Q5 Use contour integration to evaluate $$\int_{-1}^{1}\frac{\sqrt[]{1-x^2}}{x^2 + 1}dx$$
I've been trying to use a similar method to the one given in https://en.wikipedia.org/wiki/Contour_integration#Example_6_–_logarithms_and_the_residue_at_infinity but with a branch cut on [-1,1]. However I don't really understand what to do.
The integral around the classical "dogbone" contour implicates the residues from the poles at $z=i$ and $z=-i$ along with the residue at $\infty$.

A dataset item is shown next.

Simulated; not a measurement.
{"formula": "Ca2NiGa3", "space_group": "Cm", "property": "plasma frequency and Fermi velocity", "method": {"name": "r²SCAN", "program": "The DFT code and BoltzTraP2 26.3.1", "known_error": "In our tests on 28 metals, its plasma frequencies missed the measured ones by 13% in the median and were mostly too high, most of all in the magnets Fe and FeSn, at 1.7 and 2.6 times the measured."}, "notes": ["BoltzTraP2 interpolated the bands from 518 irreducible k-points. The sums over the Fermi surface are at 300 K, without spin–orbit coupling. The plasma frequency is Drude's, unscreened. All electrons are taken to have one mean free path λ, which isn't calculated. Correlations that make electrons heavier are left out."], "values": {"plasma_frequency_eV": 3.8, "rms_fermi_velocity_1e5_m_per_s": 5.5, "resistivity_times_mean_free_path_1e-16_ohm_m2": 20.2, "lowest_plasma_frequency_eV": 2.75, "highest_plasma_frequency_eV": 4.32, "resistivity_times_mean_free_path_along_best_axis_1e-16_ohm_m2": 15.1, "resistivity_times_mean_free_path_along_worst_axis_1e-16_ohm_m2": 33.9}, "structure": {"cell": {"a": 10.449, "b": 4.312, "c": 7.173, "beta": 132.58}, "sites": [["Ca", "2a", 0, 0, 0], ["Ca", "2a", 0.1097, 0, 0.5977], ["Ni", "2a", 0.3914, 0, 0.5699], ["Ga", "2a", 0.3817, 0, 0.2074], ["Ga", "2a", 0.6934, 0, 0.9846], ["Ga", "2a", 0.7388, 0, 0.4141]], "relaxed_in": "r²SCAN", "starting_structure": "a calculated one from the Alexandria database"}, "ground_state": {"method": "r²SCAN", "program": "dft", "energy_above_hull_meV_per_atom": 41, "magnetic_order": "none"}, "notes_on_the_results": {"notes": ["The plasma frequency is 4.32 eV along b, 4.13 at 5° from the normal to the bc plane and 2.75 at 5° from c, with a root mean square of 3.80. On their own k-mesh, these sums have 0.36 states per eV and atom at the Fermi level.", "The resistivity times λ is 15.1 × 10⁻¹⁶ Ω m² along b, 19.0 at 7° from the normal to the bc plane and 33.9 at 7° from c, with a harmonic mean of 20.2."]}, "run_times": {"this_property": ["r²SCAN single point with band energies (6 atoms, 360 k-points, bands at 176 k-points): 38 s on 4 vCPUs (AMD EPYC).", "r²SCAN single point with band energies, 2 runs (6 atoms, 360 k-points): 17 s (bands at 320 k-points) and 21 s (bands at 518 k-points) on 16 vCPUs (AMD EPYC).", "BoltzTraP2, band interpolation and Boltzmann transport, 2 runs (6 atoms): 7 s (3 bands, 176 irreducible k-points) and 7 s (4 bands, 518 irreducible k-points) on 4 vCPUs (AMD EPYC).", "Together these used 14 vCPU-minutes."]}}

First, we cut the plane with branch cuts that begin at $z=\pm 1$ and extend to the point at $\infty$ along the negative real axis. We write $\sqrt{1-z^2}=-i\sqrt{z+1}\sqrt{z-1}$ and select the branches of the square roots such that if we approach the line segment $[-1,1]$ from the upper half plane, then $\arg(\sqrt{1-z^2})=0$. Proceeding, we select
$$-\pi<\arg(z+1)\le \pi \tag 1$$
and
$$-\pi<\arg(z-1)\le \pi \tag 2$$
Note that given $(1)$ and $(2)$, we see that as we approach $[-1,1]$ from the lower half plane, then $\arg(\sqrt{1-z^2})=-\pi$.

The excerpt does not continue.